• [Exercise requirements]
According to the discussion of Electoral College voting, where do electors formally cast their ballots?

I think in a winner-takes-all state that would mean the current P/VP, in states where it's proportional, it would be split. I think that would still work out to the competing candidate being most likely to have the second-highest amount of votes.
I think this misunderstands how states that allocate EC votes proportionally work. They are not allocated proportionally according to the popular vote of the state. Rather, the states allocate one vote for the overall state winner and then one vote for the winner of each Congressional district. A description here. So the vote-getting is still winner-take-all at the level the voting is occurring at. Presumably whoever won NE-2 would get both votes, same as ME-2.
Huh... why do they explicitly mention "president and vice-president who were political opponents, constantly acting at cross-purposes" in the wiki, then?
The Results section of the 1796 election article has some details. The short version is that parties failed to unite around VP candidates. If Pinckney had won every VP vote for the Federalist party he would have beaten Jefferson easily. Part of it seems to be they tried what I mentioned in my last sentence, coordinating so that the President ended up with fewer ECs than the VP, but too many people voted for other candidates. Note that the 1800 election didn't have this problem, and by 1804 we had the 12th amendment.
Important to note that, then as now, electors formally cast their ballots at their respective state capitals. Without mass communication there was no reliable way to coordinate. If all federalists defect and vote for Jefferson and Burr, the tie gets broken in the House, where the Federalists could swing the election to Burr. If some Democrats honestly defect so Jefferson is ahead of Burr, there's the risk that poor coordination puts Adams ahead of Burr. And who's to say that, right now, there aren't Federalists defecting to Burr so he's ahead of Jefferson?
The College was so chaotic that it could have very quickly ended the Republic.

• [Input data]
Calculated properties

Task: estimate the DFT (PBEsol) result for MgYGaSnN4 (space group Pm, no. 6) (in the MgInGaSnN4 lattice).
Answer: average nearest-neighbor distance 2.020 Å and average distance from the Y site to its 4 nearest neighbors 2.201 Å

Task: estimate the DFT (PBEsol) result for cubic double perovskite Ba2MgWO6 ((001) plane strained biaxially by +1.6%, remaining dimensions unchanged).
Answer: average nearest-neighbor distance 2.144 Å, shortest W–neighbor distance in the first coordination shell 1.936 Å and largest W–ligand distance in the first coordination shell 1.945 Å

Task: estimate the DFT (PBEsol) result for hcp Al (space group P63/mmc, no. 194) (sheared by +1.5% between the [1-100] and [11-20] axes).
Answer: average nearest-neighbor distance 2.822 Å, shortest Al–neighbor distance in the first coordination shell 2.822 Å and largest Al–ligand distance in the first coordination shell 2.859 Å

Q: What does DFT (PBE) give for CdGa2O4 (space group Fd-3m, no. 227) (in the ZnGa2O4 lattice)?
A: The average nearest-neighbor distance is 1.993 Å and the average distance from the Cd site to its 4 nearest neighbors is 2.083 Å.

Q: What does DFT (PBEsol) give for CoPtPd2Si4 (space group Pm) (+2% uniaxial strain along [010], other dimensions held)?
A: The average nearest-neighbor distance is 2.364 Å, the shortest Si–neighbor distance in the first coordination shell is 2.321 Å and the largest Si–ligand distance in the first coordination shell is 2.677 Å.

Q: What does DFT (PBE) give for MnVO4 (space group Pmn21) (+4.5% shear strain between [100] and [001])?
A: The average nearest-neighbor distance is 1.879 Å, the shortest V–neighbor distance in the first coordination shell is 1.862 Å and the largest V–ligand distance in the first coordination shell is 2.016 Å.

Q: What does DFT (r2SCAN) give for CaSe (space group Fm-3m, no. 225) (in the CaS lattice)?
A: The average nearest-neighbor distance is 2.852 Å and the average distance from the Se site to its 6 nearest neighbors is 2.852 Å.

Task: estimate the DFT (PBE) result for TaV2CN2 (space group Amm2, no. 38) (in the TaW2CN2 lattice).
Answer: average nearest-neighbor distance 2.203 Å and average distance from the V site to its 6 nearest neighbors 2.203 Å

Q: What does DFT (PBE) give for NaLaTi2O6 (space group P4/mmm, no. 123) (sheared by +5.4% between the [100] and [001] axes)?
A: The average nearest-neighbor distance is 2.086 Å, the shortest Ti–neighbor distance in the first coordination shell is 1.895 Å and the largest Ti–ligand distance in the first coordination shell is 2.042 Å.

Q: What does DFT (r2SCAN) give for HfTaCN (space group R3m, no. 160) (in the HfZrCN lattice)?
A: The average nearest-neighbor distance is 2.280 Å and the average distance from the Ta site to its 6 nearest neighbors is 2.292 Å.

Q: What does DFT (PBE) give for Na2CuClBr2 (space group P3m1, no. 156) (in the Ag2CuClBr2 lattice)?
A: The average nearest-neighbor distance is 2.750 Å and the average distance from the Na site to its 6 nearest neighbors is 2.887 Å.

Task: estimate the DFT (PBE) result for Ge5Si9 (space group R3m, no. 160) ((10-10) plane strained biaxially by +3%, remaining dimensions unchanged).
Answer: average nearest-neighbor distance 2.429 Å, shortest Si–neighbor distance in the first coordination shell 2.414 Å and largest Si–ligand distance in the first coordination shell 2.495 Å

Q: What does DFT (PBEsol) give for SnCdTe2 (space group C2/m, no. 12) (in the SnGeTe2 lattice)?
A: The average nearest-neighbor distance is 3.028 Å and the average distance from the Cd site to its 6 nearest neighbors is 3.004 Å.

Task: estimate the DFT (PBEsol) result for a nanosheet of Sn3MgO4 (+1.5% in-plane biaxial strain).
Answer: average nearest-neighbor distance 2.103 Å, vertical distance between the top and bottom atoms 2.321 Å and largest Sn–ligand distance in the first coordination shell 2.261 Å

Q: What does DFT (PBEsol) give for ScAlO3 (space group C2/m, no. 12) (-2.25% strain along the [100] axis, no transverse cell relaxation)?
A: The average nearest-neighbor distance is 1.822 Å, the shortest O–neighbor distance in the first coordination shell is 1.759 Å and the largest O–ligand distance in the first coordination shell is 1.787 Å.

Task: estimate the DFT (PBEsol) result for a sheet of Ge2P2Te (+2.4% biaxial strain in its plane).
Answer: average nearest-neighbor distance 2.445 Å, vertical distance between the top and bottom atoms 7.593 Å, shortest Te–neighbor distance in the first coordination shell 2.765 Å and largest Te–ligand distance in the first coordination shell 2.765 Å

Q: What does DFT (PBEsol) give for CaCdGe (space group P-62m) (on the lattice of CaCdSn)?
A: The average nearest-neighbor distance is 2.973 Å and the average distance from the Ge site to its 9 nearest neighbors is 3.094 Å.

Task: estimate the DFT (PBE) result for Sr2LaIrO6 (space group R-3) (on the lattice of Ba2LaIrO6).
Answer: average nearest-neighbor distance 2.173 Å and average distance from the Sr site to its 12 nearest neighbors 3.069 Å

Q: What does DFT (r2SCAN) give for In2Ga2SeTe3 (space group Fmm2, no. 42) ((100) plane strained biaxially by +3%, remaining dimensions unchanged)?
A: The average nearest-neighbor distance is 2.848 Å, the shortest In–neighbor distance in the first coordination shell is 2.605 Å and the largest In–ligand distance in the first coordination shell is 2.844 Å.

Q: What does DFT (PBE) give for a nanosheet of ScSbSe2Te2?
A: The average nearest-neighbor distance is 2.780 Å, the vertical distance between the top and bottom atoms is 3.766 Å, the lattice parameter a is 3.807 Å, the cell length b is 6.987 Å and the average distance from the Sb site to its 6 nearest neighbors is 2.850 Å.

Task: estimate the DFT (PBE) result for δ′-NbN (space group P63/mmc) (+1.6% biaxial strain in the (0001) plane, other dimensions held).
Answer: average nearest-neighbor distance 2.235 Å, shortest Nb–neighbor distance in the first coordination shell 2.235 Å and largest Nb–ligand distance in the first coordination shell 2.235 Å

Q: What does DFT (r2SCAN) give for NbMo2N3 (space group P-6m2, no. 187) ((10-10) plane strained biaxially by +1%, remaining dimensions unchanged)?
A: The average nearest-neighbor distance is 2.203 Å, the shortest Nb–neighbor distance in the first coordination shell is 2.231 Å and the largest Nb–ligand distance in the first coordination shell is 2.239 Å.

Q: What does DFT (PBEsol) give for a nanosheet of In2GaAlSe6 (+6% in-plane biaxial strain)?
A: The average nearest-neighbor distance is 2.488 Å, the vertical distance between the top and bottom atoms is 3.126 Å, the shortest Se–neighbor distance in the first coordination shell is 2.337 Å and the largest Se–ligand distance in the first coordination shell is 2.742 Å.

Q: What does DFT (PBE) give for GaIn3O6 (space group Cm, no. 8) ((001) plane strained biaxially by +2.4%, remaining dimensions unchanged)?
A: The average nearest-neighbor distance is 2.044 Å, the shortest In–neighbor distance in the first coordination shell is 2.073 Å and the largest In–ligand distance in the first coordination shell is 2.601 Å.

• [Your solution]
At their respective state capitals.